He might just concede that the joke went too far. Instead, he prefers to stir up the righteous indignation with his dismissal of the already unlikely possibility that the British Board of Control would perform a basic duty and hold back a million-plus purse from his non-combatant opponent, Audley Harrison.
Harrison, says Haye, was always going to go down in the third round. He was simply there to take his beating and how he presented himself for the slaughter was pretty much irrelevant.
This might be all right if we didn't have anything by which to measure the joke of grand larceny always implicit in Haye's so far counterfeit reign as heavyweight champion. This week, however, even the most forgetful of us did.
It accompanied Mike Tyson when he came back into our lives in a TV documentary which featured his reading of Oscar Wilde's poignant lament from Reading Gaol.
In many ways Iron Mike was the most appalling representative of what used to be the most prestigious prize in all of sport. You might say that if there is anything to celebrate about his life as he heads into his forties it is chiefly his somewhat miraculous physical survival.
He conveyed the odds against such a development vividly enough when, a few days after he had become the youngest ever world champion with his destruction of Trevor Berbick in Las Vegas 24 years ago, he allowed you to accompany him back to his roots in Brownsville, Brooklyn.
He told a hall full of high-school students of the odds he had beaten to gain the title, how most of his contemporaries were either in prison or dead from drug abuse, and later, when he had returned to Manhattan in his stretch limo with the darkened windows, a young policewoman showed you how it was in the building where Tyson had spent his early boyhood: rats and trash and syringes and human excrement on the stairs and in the apartments, and hopelessness that you could taste.

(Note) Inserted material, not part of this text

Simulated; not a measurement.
{"formula": "Y2IrGe6", "space_group": "Cmce", "property": "electric field gradients and quadrupole couplings", "method": {"name": "r²SCAN", "program": "our DFT code", "known_error": "In our tests on 74 crystals, 83 quadrupole couplings of various elements lay typically 10% from the measured ones, and within 25% four times in five, though small ones can be far off."}, "notes": ["The gradients are for atoms at rest. Vzz is the tensor's principal value of largest size. A coupling is the size of eQVzz/h, for the isotope's tabulated quadrupole moment Q (Stone, IAEA, INDC(NDS)-0833, 2021). A site's number counts its element's sites in the structure's order. The gradients are calculated with harder PAW data than usual, which can change the gradients at elements other than Ir by about a tenth.", "Spin–orbit coupling is left out, which can move the gradients at and beside Ir. In our tests it moved some heavy elements' by next to nothing, and Bi's in Bi₂Se₃ by over half.", "The gradient at Ir is less sure than the known error says. In our repeats of gradients over 0.3 × 10²¹ V/m² that passed our other checks, our DFT code's and VASP's sizes differed by over a quarter at 17 of 48 sites of Ni and 12 of 44 of Ir, against 4% of all others."], "caution": "Some of these results are doubtful; see the notes after them.", "values": {"sites": {"Y": {"Vzz_1e21_V_per_m2": -6.74, "asymmetry": 0.05}, "Ge1": {"Vzz_1e21_V_per_m2": -6.42, "asymmetry": 0.6, "isotope": "73Ge", "quadrupole_coupling_size_MHz": 30.4, "highest_NQR_line_MHz": 4.92}, "Ge2": {"Vzz_1e21_V_per_m2": -9.79, "asymmetry": 0.28, "isotope": "73Ge", "quadrupole_coupling_size_MHz": 46.4, "highest_NQR_line_MHz": 7.69}, "Ge3": {"Vzz_1e21_V_per_m2": -6.51, "asymmetry": 1.0, "isotope": "73Ge", "quadrupole_coupling_size_MHz": 30.8, "highest_NQR_line_MHz": 4.7}, "Ge4": {"Vzz_1e21_V_per_m2": -6.01, "asymmetry": 0.76, "isotope": "73Ge", "quadrupole_coupling_size_MHz": 28.5, "highest_NQR_line_MHz": 4.51}, "Ge5": {"Vzz_1e21_V_per_m2": -5.58, "asymmetry": 0.63, "isotope": "73Ge", "quadrupole_coupling_size_MHz": 26.5, "highest_NQR_line_MHz": 4.26}}}, "structure": {"cell": {"a": 8.09, "b": 7.979, "c": 22.067}, "sites": [["Y", "16g", 0.2504, 0.1232, 0.0843], ["Ir", "8f", 0, 0.1253, 0.8608], ["Ge", "8f", 0, 0.0997, 0.3061], ["Ge", "8f", 0, 0.1205, 0.5377], ["Ge", "8f", 0, 0.127, 0.9691], ["Ge", "8f", 0, 0.1492, 0.1936], ["Ge", "16g", 0.2264, 0.1259, 0.6939]], "relaxed_in": "r²SCAN", "starting_structure": "a guess, made by putting other elements into another crystal's structure, and relaxing or resizing it with learned potentials"}, "ground_state": {"method": "r²SCAN", "program": "our DFT code", "energy_above_hull_meV_per_atom": 0, "magnetic_order": "none"}, "notes_on_the_results": {"notes": ["By Löwdin's projections, Ir's d orbitals hold 8.09 electrons, and dxy + dx²−y² − (dxz + dyz)/2 − dz² is −0.19, with z along the axis of Vzz. These counts move charge from anions to cations, so they compare only between sites with like neighbours, and to about 0.03 electron. A positive imbalance makes Vzz more positive, but uneven p orbitals, which aren't counted, often outweigh it.", "At Y, Ge1, Ge2, Ge3, Ge4 and Ge5, a coarser mesh of k-points may change the gradient by up to a quarter, or by 0.04 × 10²¹ V/m² where it is small.", "Where the asymmetry is near 1, Vzz's sign and axis say little."]}, "run_times": {"this_property": ["Our DFT code, r²SCAN single point with electric field gradients, 2 runs (36 atoms, 800 eV cutoff): 2.7 min (72 k-points) and 6.4 min (196 k-points) on 16 vCPUs (Intel Xeon).", "Our DFT code, r²SCAN single point (36 atoms, 144 k-points): 2.0 min on 16 vCPUs (Intel Xeon).", "Together these used 3.0 vCPU-hours."]}}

The Tyson TV show reminded you of all those bizarre days in his company. When he crashed in Tokyo, carousing with death-wish ferocity before being thrashed by the underdog James Buster Douglas; taking flowers to Sonny Liston's grave close to the airport runway in Las Vegas; emerging in the half-light of dawn from the prison outside Indianapolis where he did his time for rape and then serving breakfast to Muhammad Ali in the mosque across the frost-covered fields; the rage when he knew he couldn't beat Evander Holyfield and so why not bite off his ear? And then, near the end, taking you to the hotel room in Louisville where he had installed his beloved racing pigeons and cackling when they defecated on the five-star bed covers.

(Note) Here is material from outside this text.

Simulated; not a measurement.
{"formula": "RbLiZnS2", "space_group": "I-4m2", "property": "effective masses", "method": {"name": "r²SCAN without spin–orbit coupling or phonons, as the bare bands' conductivity masses, averaged over each edge's carriers at 300 K", "program": "The DFT code and BoltzTraP2 26.3.1", "known_error": "In our tests against HSE06 with spin–orbit coupling, r²SCAN's mean masses were 8% off for the electrons of 12 semiconductors and 13% off for the holes of nine, which were mostly too light."}, "notes": ["A carrier's mass is the harmonic mean over directions.", "The distance to the next band is the least at one k-point, among the states within 0.1 eV of the edge.", "Spin–orbit coupling splits a degenerate valence top, and can make the holes' density-of-states mass lighter.", "The remaining notes are on the crystal's structure and ground state.", "The gap in r²SCAN is typically 20 to 30% too narrow, by our tests."], "values": {"electron_mass_mₑ": 0.29, "electron_masses_by_direction_mₑ": {"in the ab plane": 0.26, "along c": 0.36}, "electron_density_of_states_mass_mₑ": 0.28, "effective_density_of_conduction_states_at_300_K_per_cm3": 3.8e+18, "conduction_bottom_at": "Γ", "distance_to_the_next_conduction_band_eV": 1.16, "hole_mass_mₑ": 1.9, "hole_masses_by_direction_mₑ": {"in the ab plane": 1.6, "along c": 3.1}, "hole_density_of_states_mass_mₑ": 6.2, "effective_density_of_valence_states_at_300_K_per_cm3": 3.9e+20, "valence_top_at": "Γ", "distance_to_the_next_valence_band_eV": 0.0}, "structure": {"cell": {"a": 3.985, "c": 13.603}, "sites": [["Rb", "2a", 0, 0, 0], ["Li", "2c", 0, 0.5, 0.25], ["Zn", "2d", 0, 0.5, 0.75], ["S", "4e", 0, 0, 0.3472]], "relaxed_in": "r²SCAN", "starting_structure": "a calculated one from the Materials Project"}, "ground_state": {"method": "r²SCAN", "program": "dft", "energy_above_hull_meV_per_atom": 0, "magnetic_order": "none"}, "notes_on_the_results": {"notes": ["Two bands meet at the valence top, to within 5 meV."]}, "run_times": {"this_property": ["r²SCAN single point with band energies, 7 runs (5 atoms, 100 k-points): from 3 s (bands at 1 k-point) to 13 s (bands at 320 k-points) on 4 vCPUs, summing to 61 s.", "BoltzTraP2, band interpolation and Boltzmann transport (5 atoms, 4 bands, 595 irreducible k-points): 38 s on 4 vCPUs (AMD EPYC).", "Together these used 6.6 vCPU-minutes."]}}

It is a lurid story, all right, and at least half of it was lived by only a shell of a fighter, who made many of his squandered millions largely on his old bad mystique.
There was one thing, however, that Tyson never did. He never conned the public. He understood fighting, indeed he was a great student of it, and when the time came he knew that there was a price to pay for the dissipation. He took his licks, most painfully when he was beaten by Lennox Lewis in Memphis in 2002. He always knew he had some obligation to put on a show – and make a fight.